This weekend I reimplemented the XMLReader and XMLWriter classes in ruby-marc using Libxml-Ruby, a Ruby layer over the Libxml2 C library.

Currently, ruby-marc uses REXML, a pure Ruby XML library. Since REXML is built into Ruby, it is convenient. I was curious, though, how much of a performance boost there would be from using Libxml2. Here are the results of my very informal test (using some HCL MARC data):

User System Total Real
XMLReader [old]: 24.300000 0.030000 24.330000 25.607547
XMLReader [new]: 3.180000 0.010000 3.190000 3.231896
XMLWriter [old]: 38.960000 0.060000 39.020000 41.017238
XMLWriter [new]: 11.950000 0.050000 12.000000 12.607114

Both XMLWriter times include the new XMLReader reading records in from a source file. As a record is read in, it is written out to a new file. This is just intended to get an inkling of what the difference between the two versions might be (not to be a formal benchmark). Lower numbers are better.

So, in reimplementing, I completely rewrote the reader. It just reads from a file and returns MARC::Record objects. What is being used to read the XML is completely swappable with anything else.

With the writer, I changed the encode method so that it now takes an option specifying which library should be used (REXML is the default still). Since the method is public, I figured someone is probably using those REXML Documents returned and their code would break if I returned a Libxml Document instead. The write method, on the other hand, now uses Libxml by default.

I haven’t checked in any of these changes yet (since I haven’t passed them by Ed and don’t know whether they should be incorporated), but I have validated that the existing tests still pass just fine.

The speed improvements are pretty nice. If an extra dependency can be tolerated it would be nice to have the performance boost. The only other caveat is I used the 0.4.0pre01 version of Libxml-Ruby. It might be desirable to wait until the final 0.4.0 release.

Anyway, I’ll get Ed’s opinion on all this sometime this next week. Right now, it is just a fun experiment.

__________________________________________________

#### The problem:
Using the post about ruby-marc and Libxml-Ruby, please explain in one to three sentences why REXML was kept as the default for the writer's encode method.

#### Extracted information:
__________________________________________________

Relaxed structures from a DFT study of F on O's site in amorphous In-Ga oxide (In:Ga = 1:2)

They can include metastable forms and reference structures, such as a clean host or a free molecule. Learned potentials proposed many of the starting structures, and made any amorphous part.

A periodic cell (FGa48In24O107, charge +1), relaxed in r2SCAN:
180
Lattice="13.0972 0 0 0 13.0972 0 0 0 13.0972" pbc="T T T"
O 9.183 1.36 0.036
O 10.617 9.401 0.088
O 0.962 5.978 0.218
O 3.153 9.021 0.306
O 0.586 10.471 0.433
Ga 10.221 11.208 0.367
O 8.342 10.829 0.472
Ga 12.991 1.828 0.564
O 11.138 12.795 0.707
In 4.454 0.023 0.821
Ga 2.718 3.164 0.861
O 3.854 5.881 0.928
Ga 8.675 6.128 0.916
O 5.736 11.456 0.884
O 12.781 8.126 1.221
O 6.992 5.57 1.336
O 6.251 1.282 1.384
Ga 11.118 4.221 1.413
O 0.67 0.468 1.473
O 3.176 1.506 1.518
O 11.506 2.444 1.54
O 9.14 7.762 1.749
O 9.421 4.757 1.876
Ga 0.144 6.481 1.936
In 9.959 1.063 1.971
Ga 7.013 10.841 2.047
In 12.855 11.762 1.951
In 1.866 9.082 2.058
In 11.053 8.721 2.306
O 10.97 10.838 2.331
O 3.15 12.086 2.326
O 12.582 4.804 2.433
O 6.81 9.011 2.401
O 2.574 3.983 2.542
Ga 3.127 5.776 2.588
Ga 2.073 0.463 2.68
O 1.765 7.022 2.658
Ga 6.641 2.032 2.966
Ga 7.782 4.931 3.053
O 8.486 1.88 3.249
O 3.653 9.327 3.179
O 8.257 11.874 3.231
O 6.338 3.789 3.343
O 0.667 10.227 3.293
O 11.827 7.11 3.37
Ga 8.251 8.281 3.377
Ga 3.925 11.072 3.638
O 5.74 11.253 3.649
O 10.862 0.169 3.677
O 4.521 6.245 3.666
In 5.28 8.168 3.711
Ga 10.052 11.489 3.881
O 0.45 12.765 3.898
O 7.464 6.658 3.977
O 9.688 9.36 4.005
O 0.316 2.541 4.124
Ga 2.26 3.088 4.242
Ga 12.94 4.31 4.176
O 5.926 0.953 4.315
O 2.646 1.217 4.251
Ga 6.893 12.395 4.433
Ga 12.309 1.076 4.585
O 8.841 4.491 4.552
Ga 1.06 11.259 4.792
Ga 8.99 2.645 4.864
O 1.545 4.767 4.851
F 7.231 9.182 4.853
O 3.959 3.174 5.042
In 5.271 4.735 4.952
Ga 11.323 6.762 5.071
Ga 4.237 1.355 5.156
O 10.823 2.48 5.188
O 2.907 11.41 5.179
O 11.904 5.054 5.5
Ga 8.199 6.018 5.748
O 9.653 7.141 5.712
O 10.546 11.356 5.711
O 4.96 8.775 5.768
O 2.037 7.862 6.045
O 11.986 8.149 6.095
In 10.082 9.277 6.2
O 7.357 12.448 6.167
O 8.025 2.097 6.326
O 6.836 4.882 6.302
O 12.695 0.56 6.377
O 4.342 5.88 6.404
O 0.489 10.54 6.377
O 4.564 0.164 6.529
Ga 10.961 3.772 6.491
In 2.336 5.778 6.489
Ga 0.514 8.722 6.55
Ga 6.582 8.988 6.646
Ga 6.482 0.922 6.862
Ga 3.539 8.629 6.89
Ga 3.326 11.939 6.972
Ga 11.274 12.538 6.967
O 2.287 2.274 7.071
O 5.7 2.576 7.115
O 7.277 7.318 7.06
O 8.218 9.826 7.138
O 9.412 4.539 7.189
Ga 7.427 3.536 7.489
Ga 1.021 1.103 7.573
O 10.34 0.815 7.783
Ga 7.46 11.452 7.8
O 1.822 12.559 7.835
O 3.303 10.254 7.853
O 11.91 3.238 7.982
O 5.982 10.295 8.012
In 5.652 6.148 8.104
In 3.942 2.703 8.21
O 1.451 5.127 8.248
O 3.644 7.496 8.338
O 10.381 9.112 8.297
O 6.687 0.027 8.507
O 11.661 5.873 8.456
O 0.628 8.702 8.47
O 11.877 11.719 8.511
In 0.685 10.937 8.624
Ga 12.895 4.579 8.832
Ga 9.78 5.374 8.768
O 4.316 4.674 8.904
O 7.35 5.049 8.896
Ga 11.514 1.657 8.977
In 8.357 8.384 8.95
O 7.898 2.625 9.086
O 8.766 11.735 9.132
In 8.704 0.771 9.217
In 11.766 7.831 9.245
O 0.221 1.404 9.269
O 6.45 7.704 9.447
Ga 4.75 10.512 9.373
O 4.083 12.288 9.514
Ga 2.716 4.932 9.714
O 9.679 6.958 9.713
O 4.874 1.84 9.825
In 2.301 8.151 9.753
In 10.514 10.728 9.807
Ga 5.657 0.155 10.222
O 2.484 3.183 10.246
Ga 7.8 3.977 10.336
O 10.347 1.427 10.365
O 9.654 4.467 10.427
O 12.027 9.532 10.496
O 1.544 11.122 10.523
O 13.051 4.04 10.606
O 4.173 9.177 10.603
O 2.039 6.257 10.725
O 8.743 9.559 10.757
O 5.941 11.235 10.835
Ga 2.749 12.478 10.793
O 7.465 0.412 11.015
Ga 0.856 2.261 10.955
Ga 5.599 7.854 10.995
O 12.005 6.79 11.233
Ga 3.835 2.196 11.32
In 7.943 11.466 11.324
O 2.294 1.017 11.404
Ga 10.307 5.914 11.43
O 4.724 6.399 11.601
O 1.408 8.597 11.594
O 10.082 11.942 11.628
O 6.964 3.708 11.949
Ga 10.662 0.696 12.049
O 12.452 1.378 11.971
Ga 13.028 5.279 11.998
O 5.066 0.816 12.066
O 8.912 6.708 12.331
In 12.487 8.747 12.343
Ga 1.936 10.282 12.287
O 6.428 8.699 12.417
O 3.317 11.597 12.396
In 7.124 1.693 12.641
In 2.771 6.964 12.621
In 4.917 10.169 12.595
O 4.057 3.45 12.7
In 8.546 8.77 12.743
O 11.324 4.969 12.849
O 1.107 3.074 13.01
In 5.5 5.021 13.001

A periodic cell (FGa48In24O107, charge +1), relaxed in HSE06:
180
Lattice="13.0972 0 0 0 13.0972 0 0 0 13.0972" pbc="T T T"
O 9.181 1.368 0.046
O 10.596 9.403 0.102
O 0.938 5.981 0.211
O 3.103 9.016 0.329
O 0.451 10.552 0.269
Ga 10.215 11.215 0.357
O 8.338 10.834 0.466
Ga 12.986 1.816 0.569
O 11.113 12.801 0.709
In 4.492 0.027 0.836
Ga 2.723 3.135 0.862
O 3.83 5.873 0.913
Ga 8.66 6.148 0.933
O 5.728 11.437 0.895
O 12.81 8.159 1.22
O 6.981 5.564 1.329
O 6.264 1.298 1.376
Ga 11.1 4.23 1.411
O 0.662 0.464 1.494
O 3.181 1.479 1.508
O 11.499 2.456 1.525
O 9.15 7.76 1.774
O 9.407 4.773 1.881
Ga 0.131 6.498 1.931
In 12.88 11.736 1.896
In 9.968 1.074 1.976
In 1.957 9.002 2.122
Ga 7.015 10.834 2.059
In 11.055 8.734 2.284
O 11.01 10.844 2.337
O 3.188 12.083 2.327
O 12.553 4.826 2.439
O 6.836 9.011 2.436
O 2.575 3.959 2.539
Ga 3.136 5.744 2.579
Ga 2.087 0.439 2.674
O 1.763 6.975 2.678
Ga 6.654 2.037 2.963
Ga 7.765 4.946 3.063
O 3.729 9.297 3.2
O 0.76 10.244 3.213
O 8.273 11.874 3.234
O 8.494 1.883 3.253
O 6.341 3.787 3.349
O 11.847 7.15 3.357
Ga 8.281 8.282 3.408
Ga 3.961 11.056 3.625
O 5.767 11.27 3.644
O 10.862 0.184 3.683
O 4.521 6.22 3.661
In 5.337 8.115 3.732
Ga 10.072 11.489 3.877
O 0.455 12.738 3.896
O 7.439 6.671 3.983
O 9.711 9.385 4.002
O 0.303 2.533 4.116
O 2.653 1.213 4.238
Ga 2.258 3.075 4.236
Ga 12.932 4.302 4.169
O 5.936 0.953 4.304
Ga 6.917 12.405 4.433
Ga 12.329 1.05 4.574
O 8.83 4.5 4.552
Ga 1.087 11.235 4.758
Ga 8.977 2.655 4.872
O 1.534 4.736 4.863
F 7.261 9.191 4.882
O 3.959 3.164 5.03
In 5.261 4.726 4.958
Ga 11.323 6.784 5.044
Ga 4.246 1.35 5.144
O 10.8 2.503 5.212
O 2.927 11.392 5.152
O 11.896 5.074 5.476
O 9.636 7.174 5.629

__________________________________________________

#### Answer to this exercise:
The encode method is public, so the author figured that someone is probably using the REXML Documents it returns. Their code would break if a Libxml Document were returned instead.